Chelsea (supaflyyyy) wrote in notes_2_my_ex,
Chelsea
supaflyyyy
notes_2_my_ex

big black hole's gonna eat me up someday.

I don't know who I am anymore.

You've twisted and yanked and spun me around so much, I don't know who the fuck I am. Sure, most people would say "Hey, you're not supposed to know who you are at this age," but fuck that. At least I had an idea.

I can't blame this entirely on you - I had a part in this too.
I should've just exited your life the minute you started doing shit.
I should've run, but I didn't. And now look where you have me.

Are you proud of me? Are you proud of this?
Or do you not care, just like everything else?
Some girls have so much to say, but can't because of being scared of the reaction from the person in question.
But me?
I have a fucking novel locked up in my brain, but I can't say a word BECAUSE IT WOULDN'T MAKE A LICK OF FUCKING DIFFERENCE.

You came, you conquered.
Both somewhat literally as well as figuratively.
Are you happy now? Are you?
Cliche as it sounds, you broke my spirit.
... or whatever the fuck they're calling it these days.

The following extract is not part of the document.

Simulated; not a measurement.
{"material": "amorphous Si₉₅Zn₅ oxide", "family": "silicate glasses and oxynitrides", "design": {"base": "Si", "second": "Zn", "second_percent": 5, "third": null, "third_percent": 0, "fourth": null, "fourth_percent": 0, "nitrogen": 0}, "nominal_atomic_percent": {"O": 66.1, "Si": 32.2, "Zn": 1.69}, "method": "One cell of this glass, which learned potentials quenched from the melt and DFT then relaxed. One cell's values scatter about the glass's. Springs kept the hot anions from pairing. So fast a quench leaves more disorder than a real glass has, and the composition may really crystallise or unmix. VASP then calculated the cells in r²SCAN+rVV10 at one k-point, without spin. A cell counts as relaxed if no force is over 0.15 eV/Å. A learned potential proposes how the ions follow a strain or a field, and directions in which it slides are pinned. That can leave one cell's modulus a fifth too high. The moduli are Voigt's averages, an upper bound. Neighbours are counted within 1.32 times the cation's usual distance to its three nearest anions, and their means are over the cations. The mean bond length averages each kind of bond's median. The formation energy is from the elements' crystals and molecules, whose runs had their own cutoff and k-meshes, with no correction. The electrons' responses are plain r²SCAN's. The spectrum is of independent electrons on a finer mesh, with the empty bands raised by HSE06's shift. Tauc's line is fitted where α is 30,000 to 200,000 per cm, and no gap is given where it ends well below the cells' lowest transitions. The index is at 633 nm, from ε∞ in a finite field, with that spectrum's dispersion.", "check_against_measurements": {"summary": "Against measurements on dense films and bulk glasses of oxides and oxynitrides, this method's mean error, and its root-mean-square error in a change, were: density 1% low and 5% (45 cases); Young's modulus 18% low and 21% (29 cases); index 1% high and 3% (34 cases); dielectric constant κ 3% low and 37% (76 cases); Tauc gap 13% low and 23% (31 cases, and 1 with no value). Over amorphous materials of all sorts, they were 1% high and 2% for 50 bond lengths, and 1% high and 13% for 53 coordination numbers. No formation energy or thermal conductivity was compared.", "properties": {"density": {"bar": "met", "least_change_taken_as_resolved": "12%"}, "Young's modulus": {"bar": "missed, with an error in a change of 21% (23% among films), against a bar of 11% and 64% for predicting no change", "least_change_taken_as_resolved": "26%"}, "refractive index": {"bar": "missed, with an error in a change of 4.1% among films, against a bar of 3.5% and 19% for predicting no change", "least_change_taken_as_resolved": "7%"}, "dielectric constant κ": {"bar": "missed, with an error in a change of 37% (45% among films), against a bar of 15% and 90% for predicting no change", "least_change_taken_as_resolved": "57%"}, "Tauc gap": {"bar": "missed, with an error in a change of 23%, against a bar of 9% and 39% for predicting no change", "least_change_taken_as_resolved": "26%"}, "mean bond length": {"bar": "missed, with an error in a change of 2.7% among films, against a bar of 2% and 22% for predicting no change", "least_change_taken_as_resolved": "4%"}, "mean coordination number": {"bar": "missed, with an error in a change of 13% (15% among films), against a bar of 10% and 69% for predicting no change", "least_change_taken_as_resolved": "17%"}}}, "atoms_in_the_cell": {"O": 66, "Si": 32, "Zn": 2}, "density_g_per_cm3": 2.272, "youngs_modulus_gpa": 51.163, "mean_coordination": 3.941, "mean_bond_length_angstrom": 1.633, "formation_energy_ev_per_atom": -2.893, "static_dielectric_constant": 3.889, "refractive_index": 1.467, "tauc_gap_ev": 6.797, "bulk_modulus_gpa": 29.226, "shear_modulus_gpa": 21.173, "electronic_dielectric_constant": 2.129, "hse06_gap_between_levels_at_gamma_ev": 5.502, "failures": [], "structure_from_the_learned_potential": {"cubic_cell_side_angstrom": 11.56, "positions_angstrom": {"O": [[5.501, 8.55, 0.842], [1.727, 11.211, 4.366], [3.717, 2.753, 10.448], [4.66, 4.481, 3.693], [8.502, 10.722, 5.712], [10.78, 0.23, 10.329], [5.078, 9.751, 10.255], [11.33, 2.446, 8.953], [7.588, 3.71, 6.722], [5.394, 7.277, 9.885], [5.833, 0.518, 0.702], [4.035, 9.935, 4.981], [9.568, 3.819, 4.96], [5.082, 2.55, 8.156], [3.272, 7.906, 11.339], [8.218, 11.292, 11.172], [11.086, 11.523, 5.738], [0.855, 3.859, 5.911], [6.174, 9.187, 3.352], [0.384, 9.25, 8.695], [11.297, 4.973, 9.988], [9.319, 5.92, 3.111], [3.414, 1.504, 1.182], [2.911, 9.75, 8.899], [11.503, 4.588, 3.439], [2.519, 3.282, 8.182], [2.714, 6.011, 4.481], [1.366, 1.626, 10.887], [10.235, 9.78, 0.284], [6.178, 11.386, 4.818], [1.683, 5.773, 11.437], [7.772, 2.167, 0.466], [3.438, 3.786, 5.902], [9.869, 10.891, 8.025], [7.012, 5.508, 8.612], [9.975, 0.905, 1.12], [4.512, 11.134, 2.731], [4.135, 5.759, 0.976], [6.574, 1.22, 9.816], [1.199, 0.186, 8.596], [10.278, 9.0, 6.678], [3.416, 0.118, 10.594], [8.878, 6.064, 6.84], [4.216, 7.676, 3.122], [0.223, 1.913, 4.166], [9.512, 3.387, 2.064], [2.033, 7.039, 2.066], [5.348, 1.974, 2.951], [4.519, 4.89, 9.227], [9.541, 8.636, 9.488], [1.977, 8.531, 4.309], [6.904, 0.771, 7.204], [10.83, 5.37, 1.031], [6.415, 6.623, 2.103], [1.814, 1.523, 6.216], [9.985, 3.035, 11.06], [7.052, 3.7, 4.157], [1.855, 9.972, 6.586], [9.221, 4.084, 8.703], [8.148, 1.601, 5.107], [11.21, 7.431, 11.101], [8.612, 7.69, 0.201], [6.165, 4.063, 1.712], [2.189, 3.538, 3.676], [4.761, 11.53, 8.33], [6.381, 5.357, 11.165]], "Si": [[7.397, 0.34, 5.73], [1.563, 10.208, 8.163], [8.142, 3.204, 5.268], [9.94, 10.607, 6.405], [3.257, 4.475, 4.442], [2.776, 6.637, 0.667], [9.816, 11.308, 11.525], [8.21, 4.882, 7.69], [10.442, 3.642, 9.633], [9.336, 2.385, 0.814], [5.719, 5.439, 1.061], [9.878, 8.368, 11.074], [2.409, 9.91, 5.067], [4.773, 0.915, 1.864], [0.813, 0.756, 5.141], [5.231, 10.405, 3.989], [4.805, 8.338, 10.948], [5.842, 5.739, 9.666], [0.388, 1.117, 9.669], [3.957, 3.393, 8.975], [5.826, 3.491, 3.181], [2.952, 1.531, 11.182], [10.281, 4.766, 2.425], [4.046, 10.705, 9.502], [2.134, 3.086, 6.617], [7.083, 0.889, 11.307], [10.374, 9.336, 8.314], [0.675, 3.462, 4.312], [0.071, 5.883, 11.275], [5.869, 1.152, 8.366], [5.564, 8.055, 2.361], [2.695, 7.314, 3.525]], "Zn": [[8.438, 6.863, 1.773], [9.369, 5.707, 5.112]]}}, "structure_relaxed_by_dft": {"cubic_cell_side_angstrom": 11.508, "positions_angstrom": {"O": [[5.522, 8.5, 0.854], [1.749, 11.16, 4.344], [3.701, 2.763, 10.435], [4.707, 4.472, 3.73], [8.441, 10.649, 5.673], [10.712, 0.207, 10.283], [5.076, 9.756, 10.24], [11.25, 2.415, 8.875], [7.547, 3.751, 6.621], [5.365, 7.284, 9.825], [5.773, 0.519, 0.715], [4.03, 9.858, 4.996], [9.6, 3.819, 4.946], [5.041, 2.565, 8.121], [3.268, 7.91, 11.322], [8.152, 11.235, 11.125], [11.03, 11.449, 5.675], [0.867, 3.855, 5.875], [6.17, 9.131, 3.373], [0.367, 9.176, 8.668], [11.231, 4.944, 9.903], [9.319, 5.917, 3.117], [3.356, 1.491, 1.21], [2.905, 9.679, 8.878], [0.001, 4.571, 3.381], [2.48, 3.279, 8.178], [2.719, 5.974, 4.483], [1.329, 1.645, 10.839], [10.152, 9.713, 0.296], [6.137, 11.368, 4.797], [1.68, 5.756, 11.347], [7.72, 2.162, 0.475], [3.442, 3.753, 5.907], [9.829, 10.84, 7.969], [6.961, 5.513, 8.533], [9.916, 0.891, 1.133], [4.471, 11.045, 2.731], [4.111, 5.735, 0.965], [6.514, 1.226, 9.777], [1.189, 0.167, 8.567], [10.222, 8.933, 6.629], [3.376, 0.138, 10.54], [8.89, 6.068, 6.825], [4.194, 7.64, 3.106], [0.238, 1.903, 4.124], [9.473, 3.382, 2.059], [2.006, 6.982, 2.064], [5.301, 1.95, 2.975], [4.478, 4.902, 9.194], [9.45, 8.592, 9.428], [1.953, 8.485, 4.289], [6.882, 0.795, 7.173], [10.779, 5.35, 0.999], [6.395, 6.561, 2.116], [1.791, 1.508, 6.21], [9.937, 3.006, 11.001], [7.12, 3.663, 4.039], [1.834, 9.908, 6.567], [9.133, 4.043, 8.655], [8.159, 1.597, 5.092], [11.144, 7.401, 11.019], [8.534, 7.616, 0.179], [6.091, 4.005, 1.66], [2.233, 3.503, 3.661], [4.717, 11.488, 8.27], [6.367, 5.362, 11.1]], "Si": [[7.369, 0.352, 5.701], [1.553, 10.134, 8.145], [8.159, 3.204, 5.205], [9.888, 10.541, 6.351], [3.287, 4.447, 4.447], [2.757, 6.616, 0.66], [9.748, 11.244, 11.484], [8.169, 4.883, 7.635], [10.371, 3.611, 9.567], [9.286, 2.373, 0.816], [5.692, 5.409, 1.047], [9.798, 8.316, 11.01], [2.403, 9.85, 5.056], [4.718, 0.898, 1.884], [0.815, 0.747, 5.109], [5.211, 10.344, 3.995], [4.801, 8.333, 10.914], [5.812, 5.746, 9.607], [0.365, 1.102, 9.623], [3.923, 3.401, 8.958], [5.825, 3.461, 3.153], [2.913, 1.542, 11.154], [10.258, 4.754, 2.406], [4.024, 10.67, 9.462], [2.122, 3.07, 6.608], [7.019, 0.888, 11.265], [10.311, 9.274, 8.264], [0.705, 3.448, 4.277], [0.068, 5.857, 11.186], [5.826, 1.164, 8.321], [5.56, 8.003, 2.375], [2.677, 7.266, 3.516]], "Zn": [[8.415, 6.828, 1.777], [9.398, 5.717, 5.099]]}}, "run_times": ["melt and quench on the learned potential PET-MAD-S 1.6 (with VASP's single points, to correct its pressure), 6 runs (100 to 101 atoms): 3,277 to 8,249 s each on 4 vCPUs (AMD EPYC, Intel Xeon).", "r²SCAN+rVV10 relaxation in VASP, 6 runs (100 to 101 atoms): 782 to 1,248 s each on 16 vCPUs (AMD EPYC, Intel Xeon).", "r²SCAN response to a field in VASP, 4 runs (100 to 101 atoms): 673 to 1,471 s each on 16 vCPUs (AMD EPYC, Intel Xeon).", "r²SCAN response to a field in VASP (again, by damped steps, as the Born charges had missed their sum rule), 2 runs (100 to 101 atoms): 1,385 to 2,430 s each on 16 vCPUs (AMD EPYC).", "r²SCAN+rVV10 force constants in VASP, 4 runs (100 to 101 atoms): 1,100 to 1,558 s each on 16 vCPUs (AMD EPYC).", "r²SCAN+rVV10 elastic constants in VASP, 6 runs (100 to 101 atoms): 1,368 to 2,342 s each on 16 vCPUs (AMD EPYC, Intel Xeon).", "HSE06 levels in VASP, 4 runs (100 to 101 atoms): 155 to 209 s each on 16 vCPUs (AMD EPYC, Intel Xeon).", "r²SCAN optical spectrum in VASP, 4 runs (100 to 101 atoms): 340 to 589 s each on 16 vCPUs (AMD EPYC, Intel Xeon)."]}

You're probably going to blame this all on me.
"You should've given up."
"You knew the consequences."
"I didn't make you do anything."

Didn't you, though?

Somehow, even after all the shit you've put me through, I don't think you're a complete and utterly worthless fucktard.

I'm just starting to, that's all.

There comes a time when even I, the master of not giving up at this shit, gets sick and fed up.

You lied.

And you probably aren't going to read this - not that I care if you do, it's for my benefit more so than yours - because once again, you don't care.

This isn't even HALF of what I have to fucking say to you.